Our seven proposals are:
1. A genuine world currency should be established.
2. This new world currency should be issued by being given into circulation rather than lent.
3. The initial distribution of the new currency should be on the basis of population rather than economic power.
4. Over the years, the supply of the new currency should be limited in a way which ensures that the overall volume of world trade is compatible with whatever is considered to be the most crucial area of global sustainability.
5. Each country or monetary union should operate two currencies, one for normal commercial exchanges, the other for savings and capital transfers. Each of these currencies would have its own floating exchange rate with the new international currency, and hence a variable exchange rate with the other.
6. The new national exchange currencies would be spent into circulation by their governments rather than being created through the banking system on the basis of debt.
7. The establishment of regional (i.e. sub-national) and local exchange currencies should be encouraged.

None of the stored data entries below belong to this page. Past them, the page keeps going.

Simulation summary

PET-OMAD-S (machine-learned potential) gives InIrPdCa$_2$ (Pmmn, #59) (superlattice period 2 + 2) a shear modulus (Hill average) of 31.74 GPa, a Young's modulus (Hill average) of 83.59 GPa, a Poisson's ratio (Hill average) of 0.317, a longitudinal speed of sound in a polycrystal of 3.982 km/s, a transverse speed of sound in a polycrystal of 2.061 km/s and an elastic Debye temperature of 245.4 K.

Computed values

EAM (force field) gives TiCo4Pt (space group F-43m, no. 216) a bulk modulus of 205 GPa.
DFT (PBEsol) gives Ag2AuGaF6 (space group C2/m) a lowest optical phonon at the zone centre (negative if imaginary) of 60.74 cm⁻¹.
r2SCAN meta-GGA gives TeSe2 (space group R-3m, no. 166) (+1% uniaxial strain along [1-100]) a computed band gap of 0.22 eV.
BEEF-vdW predicts that SnMo3Se2Te6 (space group P3m1, no. 156) has a volume of 27.2 Å³ per atom.
BEEF-vdW predicts that YWO4 (space group Cmmm) (remark: without LO-TO splitting) has a top optical phonon of 776 cm⁻¹.
DFT-LDA predicts that MnFe2Rh (space group I4/mmm, no. 139) has a computed band gap of 0.00 eV.
BEEF-vdW gives wurtzite magnesium selenide (space group P6_3mc, no. 186) (+1.5% biaxial strain in the (11-20) plane, other dimensions held) a computed band gap of 2.56 eV. Measurements on unstrained MgSe (zinc blende, F-43m) find a band gap of 4.05 eV (300 K).
r2SCAN meta-GGA predicts that W2MoSnC4 (space group P3m1) (remark: without LO-TO splitting) has a top optical phonon of 726 cm⁻¹.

Calculated properties

compound	space group	system	theory	remark	result	experiment
ordered ZnSe₀.₅Te₀.₅	Cm	(010)-oriented surface, 4.1 Å thin film	r2SCAN	-	VBM depth below vacuum 5.82 eV	-
ZrSn₃Se₈ (zirconium tin selenide)	P2/m	In atom occupying a Sn lattice site (InSn) (site 1 of 2), on 1 of 9 sublattice sites	r2SCAN+D3(BJ)-ATM	-	DOS near EF (about ±0.4 eV) 0.410 states/eV per atom	-
Rh₃Zn intermetallic	I4/mmm	neutral O interstitial (Oᵢ), supercell of 32 atoms	MS1	-	DOS near EF (about ±0.4 eV) 0.758 states/eV per atom	-
SrBiO₂Cl	P2₁/m	(010)-oriented surface, 6.3 Å thin film	HSEsol	-	calculated minimum direct energy gap 4.365 eV	bulk SrBiO2Cl (Cmcm): band gap 3.5 eV (powder)
La₂Ru₃Co intermetallic	R-3m	-	PBEsol+DMFT	-	largest local d moment surviving at long times in the paramagnet 0.721 μB; max. instantaneous d moment 1.611 μB	-
h-W₂N₃	-	F atom occupying a N lattice site (FN) (6-fold site), F doping level: 4.17%	rVV10	-	DOS near EF (about ±0.4 eV) 0.391 states/eV per atom	-
Ta3Nb3W2C4	P3m1	Zr substituting for Ta (site 2 of 3), 1 in 12	r2SCAN+SOC	-	DOS near EF (about ±0.4 eV) 0.354 states/eV per atom	-
Li₂BeGeSe₄	I-4	-	HSE03	-	V/N 21.6 Å3/atom	-
Ta₃MoS₇Se	R3m	-	rVV10	-	unit-cell parameter a 3.347 Å; c-axis lattice parameter 73.88 Å	-
Mg2SiO4	Cmc21	-	HSEsol	-	calculated widest DOS gap near the Fermi level EF 6.939 eV; calculated ε(lowest unoccupied) − ε(highest occupied) 6.939 eV	Mg2SiO4 (forsterite, Pnma): band gap 8.7 eV (300 K, normal-incidence specular reflectance)
InGa3Al2As6	P1	neutral As vacancy (site 6 of 6), 24-atom cell	r2SCAN	-	average displacement of first-nearest-neighbor atoms away from the defect site -0.150 Å; maximum host-atom displacement Δr_max 0.532 Å	-
NaSr₃Sb₂H	Immm	-	r2SCAN+D3(BJ)+SOC	-	calculated E_gap 1.18 eV	-
Ga₆PSb₅	P3m1	neutral vacant Sb site (VSb) (site 2 of 5), 36-atom simulation cell, with respect to the elemental phases	LDA	doubtful: it includes the strain energy of another functional's geometry	defect formation enthalpy ΔHf 3.11 eV	-
TlI₃ (thallium iodide)	Pnma	-	PET-OMAD-S (machine-learned potential)	-	formation energy from the elements -0.50 eV atom⁻¹	-
VPt₄ intermetallic	C2/m	W atom occupying a vanadium lattice site (W_{V}), on 1 of 6 sublattice sites	r2SCAN	-	substitutional energy 0.61 eV	-
TiMo₆Al intermetallic	Pm-3	-	PBEsol	-	DOS near EF (about ±0.4 eV) 0.664 states/eV per atom	-
ordered Ba₀.₂₅Sr₀.₇₅S	P4/mmm	(110)-oriented surface, 6.1 Å thin film	r2SCAN+D3(BJ)	-	surface formation energy 0.51 J/m²	-
Ca₃WN₃ (calcium tungsten nitride)	P6₃/m	-	r2SCAN	-	V/N 17.7 Å3/atom	-
Ti₂WSi₂ (titanium tungsten silicide)	P4/mbm	(101)-oriented surface, 10.6 Å thin film	LDA	-	vacuum work function 4.21 eV	-
Ta₄Co₇IrAl₄ intermetallic	Fd-3m	distant dopant pair	r2SCAN	-	DOS near EF (about ±0.4 eV) 0.190 states/eV per atom; DOS spin polarization near EF 97.95 %; net spin magnetization integrated over the cell 16 μB; highest spin moment of any atom 1.300 μB	-
AgSbS₂	P-1	Cd atom occupying an Ag lattice site (CdAg) (2-fold site), on 1 of 8 sublattice sites	r2SCAN	-	unit-cell parameter a 4.655 Å; unit-cell edge length b 6.776 Å; c-axis lattice parameter 13.36 Å; mean dopant–neighbour distance over the 2 closest atoms 2.458 Å; relative change in mean atomic volume 0.124 %	-
NbV₂C₂ (niobium vanadium carbide)	R-3m	(11-20)-oriented surface, 6.0 Å thin film	HSE06	-	calculated E_gap 0.00 eV	-
LaZnNiGe₂ (lanthanum zinc nickel germanide)	I-4m2	In atom occupying a Zn lattice site (InZn), on 1 of 5 sublattice sites	r2SCAN	-	unit-cell parameter a 4.204 Å; c-axis lattice parameter 10.49 Å; mean dopant–neighbour distance over the 4 closest atoms 2.608 Å; relative change in mean atomic volume 1.986 %	-
YPSe4	-	Si substituting for P in a sheet, 1 in 6	PBEsol	doubtful	vacuum work function 5.98 eV	-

The detailed arguments in support of these proposals are not presented here. Brian Davey, author of “Credo – Economic beliefs in a world in crisis” presents a detailed critique of the dysfunctional nature of economics and present global system of wealth creation and distribution. He is also skeptical about the chances of influencing policy-makers to make any meaningful reforms to the present economic system, despite the urgency of the challenges presented by climate change:
“In regard to climate policy (or its absence) the situation has also changed dramatically for the worse because nothing remotely adequate has been done – so that to have a realistic chance of preventing dangerous climate change would now require spectacularly rapid rates of decarbonisation – so fast that I for one think they could occur only in conditions of involuntary economic collapse.
The problem that I have is trying to envisage a situation where a small band of thinkers like those in Feasta have the remotest chance of being heard and our ideas and designs for a better world taken seriously and acted upon. I do think we can do things that make a difference. We can perhaps influence students and young people setting out on their journey in life. In the long term projects that improve the lives of poor people especially can provide a model of a better world and citizens action – but designs for the international monetary order written up for politicians, officials and policy wonks get ignored I fear. The world keeps changing and moving on quickly – and often getting worse.
I see my role as preparing the next generations for the ideas about the limits to growth…and what can be done in small local projects, perhaps networked together”.